The Legacy of St Patrick

The story of Patrick, patron saint of Ireland, is well known: how, as a young man, he was kidnapped from Britain and spent years enslaved as a shepherd in Ireland; and how, after escaping home, he returned to convert the Irish to Christianity. On this St Patrick’s Day, we thought we’d tell you a bit about some of the British Library’s holdings that relate to the life and legend of the saint himself.

E115517[1]

St Patrick asleep, with a figure holding a book. France, 2nd quarter of the 13th century (London, British Library, MS Royal 20 D VI, f 213v)

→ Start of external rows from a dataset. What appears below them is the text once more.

Computed values

The reaction O-[C2H6ClSi]* + Ru(EtCp)2 → O-Ru(EtCp)* + [C2H6ClSi]EtCp (Ru(EtCp)2 = bis(ethylcyclopentadienyl)ruthenium) at a full inhibitor layer of dichlorodimethylsilane (bound by SiMe2Cl2 + H* → SiC2H6Cl* + HCl; 2.8 per nm²), less one molecule per cell, on amorphous SiO2 film surface with an areal OH density of 4.1/nm² (1.45 nm² cell, gas at 10 Pa) was studied in transition-state theory on ωB97M-V//r2SCAN+rVV10 (remark: not checked against measurements; from a constrained structure, not a true saddle; one patch of a glass that a learned potential made; the slab has a lower form; with estimated vibrations), where its log10 of the rate constant of the reaction from the adsorbed state in s⁻¹ (250 °C) equals -18.2.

According to r2SCAN+U+rVV10, K2CdNiCl6 in R-3m has a net magnetic moment of 0.0 μB per atom.
At the r2SCAN+rVV10 level, K3AgMgCl6 in R-3m shows an energy above hull of 72 meV/atom, a cohesive energy of 3.35 eV/atom and a density of 2.48 g/cm³.
At the r2SCAN shifted to the HSE06 gap level, PuMg2H7 in P41212 shows a refractive index at long wavelengths of 2.39, an electronic permittivity of 5.73, a refractive index at 589 nm of 2.87, a birefringence at long wavelengths of 0.034, a birefringence at 589 nm of 0.013 and an onset of direct absorption at 1 per μm of 2.25 eV.
According to r²SCAN, NiPtAu in I4mm has a calculated band gap with spin-orbit coupling of 0.00 eV.
According to r²SCAN, Cs2SnAs2O6 in P-3m1 has a field gradient Vzz (Cs) of -4.98 ×10²¹ V/m², a field gradient's asymmetry (Cs) of 0.00, a quadrupole coupling size (Cs) of 0.413 MHz, a highest NQR line (Cs) of 0.089 MHz, a field gradient Vzz (Sn) of 0.93 ×10²¹ V/m² and a field gradient's asymmetry (Sn) of 0.00.
According to r²SCAN, SrCuIrO5 in C2/c has a nearest neighbours (Cu–O) of 1.86 Å, a nearest neighbours (Ir–O) of 1.91 Å and a nearest neighbours (Sr–O) of 2.50 Å.
At the r²SCAN level, SrMg2Au2In in P-3m1 shows an absorption of a small sphere in water (400 to 700 nm) of 14 μm²/μm³ and an absorption of a small sphere in water (700 to 1350 nm) of 5.2 μm²/μm³.
At the r²SCAN level, NaVTcS3 in P-1 shows a nearest neighbours (Tc–S) of 2.31 Å, a nearest neighbours (V–S) of 2.38 Å and a nearest neighbours (Na–S) of 2.80 Å.
According to r²SCAN, Y2FeRh2Ir2B4 in Fmmm has a states at Fermi level with spin-orbit coupling of 0.18 per eV per atom and a cohesive energy with spin-orbit coupling of 6.23 eV/atom.
At the r²SCAN level, Sc3IrO in Cmcm shows an electrons per atom (filled shells, Sc 3d) of 1.8, a band centre from the Fermi level (filled shells, Sc 3d) of -2.33 eV, an electrons per atom (filled shells, Ir 5d) of 8.1, a band centre from the Fermi level (filled shells, Ir 5d) of -3.05 eV, an electrons per atom (filled shells, O 2p) of 5.0 and a band centre from the Fermi level (filled shells, O 2p) of -6.27 eV.
According to r²SCAN, NbMnNi14 in P4/mmm has a states at the Fermi level per eV per atom of its element (Nb 4d) of 0.57, a states at the Fermi level per eV per atom of its element (Mn 3d) of 0.36 and a states at the Fermi level per eV per atom of its element (Ni 3d) of 1.10.
According to r2SCAN+U+rVV10, MnInGaBr4 in P21/m has a volume of 32 Å³ per atom.
According to r2SCAN+U+rVV10, K3InCr2Cl9 in P-3m1 has a states at the Fermi level of 0.079 per eV per atom.
According to r2SCAN+U, Cs2KCu2F7 in I4/mmm has a largest spin moment within a sphere of 0.80 μB.
At the r²SCAN level, Hf4PdGa in I422 shows a unscreened plasma energy of free electrons of 3.04 eV, a least unscreened plasma energy over polarisations of 2.15 eV, a lowest plasmon of 16.14 eV, a plasmonic quality −ε1/ε2 at 633 nm of 0.51, a sunlight absorbed by an opaque piece of 37 % and a daylight through a 10 nm film of 31 %.
According to r²SCAN, Ti3Fe2Co in P4/mmm has an interband ε2 (0.5 eV) of 31, an interband ε2 (0.75 eV) of 19, an interband ε2 (1 eV) of 19, an interband ε2 (1.25 eV) of 19, an interband ε2 (1.5 eV) of 22 and an interband ε2 (2 eV) of 27.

The vacancy-N pair (v_{Zn}–N_{O}) in wurtzite zinc oxide (No. 186) (charge 0, spin 1/2, about C1 symmetry, nucleus: Zn with 3 O at 1.96 to 2.02 Å and 1 N at 1.99 Å, 1.99 Å from the atom with the most spin) was studied in DD-PBE0 on HSE06 geometries (remark: this charge is never the stable one; the isotropic part lacks core polarization), where its isotropic ⁶⁷Zn hyperfine coupling a equals -11.0 MHz and its axial ⁶⁷Zn hyperfine coupling b (A∥ = a + 2b) equals 2.00 MHz.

Two surviving Latin works are now generally believed to be by Patrick, namely the Confessio and his letter to Coroticus. These works are preserved in 8 manuscripts, and one of them is held here at the British Library: Cotton MS Nero E I, part I, ff 169v-174v, contains the Confessio followed by Patrick's letter to Coroticus among a collection of other saints' Lives, copied at Worcester Cathedral Priory in the 2nd half of the 11th century. You can view the Patrick sections of this manuscript, together with all the other manuscripts of Patrick’s works and much more, on the marvellous Saint Patrick’s Confessio website hosted by the Royal Irish Academy.

Patrick was an extremely popular saint throughout the Middle Ages, and was frequently depicted in medieval art. Above is an example taken from a lavishly-illuminated volume of the Lives of the Saints, showing Patrick asleep on a knoll. Next to him is a figure holding a book, who has not so far been identified.

Here is a second example, also from our Royal Manuscripts collection:

011ROY000017B43U00132V00[1]
St Patrick standing on a snake in Purgatory: England, 1451 (London, British Library, MS Royal 17 B XLIII, f 132v)

This image comes at the beginning of an account of a vision of St Patrick in Purgatory, as seen by William Staunton of county Durham on Friday, 20 September 1409 (ff 133r-148v). It is one of a number of medieval accounts of St Patrick’s visit to Purgatory, the entrance to which was located, according to legend, on Station Island in Lough Derg. Unusually in this image, the depiction of Patrick in Purgatory is combined with an image of Patrick trampling on a snake, a reference to the traditional belief that Patrick drove the snakes out of Ireland.

Patrick’s popularity is also reflected in the numerous later stories, poems and hymns about him written in Irish. There is not space here to detail all of them (you can find a full list in the Index to the Catalogue of Irish Manuscripts in the British Museum), but it’s worth noting the numerous instances of the Ossianic poems Agallamh Oisín is Pádraig (The conversation of Oisín and Patrick) found in later manuscripts, and also the important Egerton MS 93, a 15th-16th century manuscript containing the Tripartite Life of Saint Patrick.

A fitting place to end our survey is this translation of the Latin couplet on the saints buried at Downpatrick, from Egerton MS 146, f 117v (18th-19th century):

hi tres in Duno tumulo tumulantur in uno

Brigida, Patricius atque Columba pius

Rendered into Irish as

Triur naomh sa dún ann aon uaidh taid na luighe,

Naomh Pádruicc clumhail, Naom Colum Cilli is Bríghitt.

(Three saints are lying in one grave in this stronghold, the famous St Patrick, St Colum Cille and Brigid.)

Happy St Patrick's Day, wherever you may be!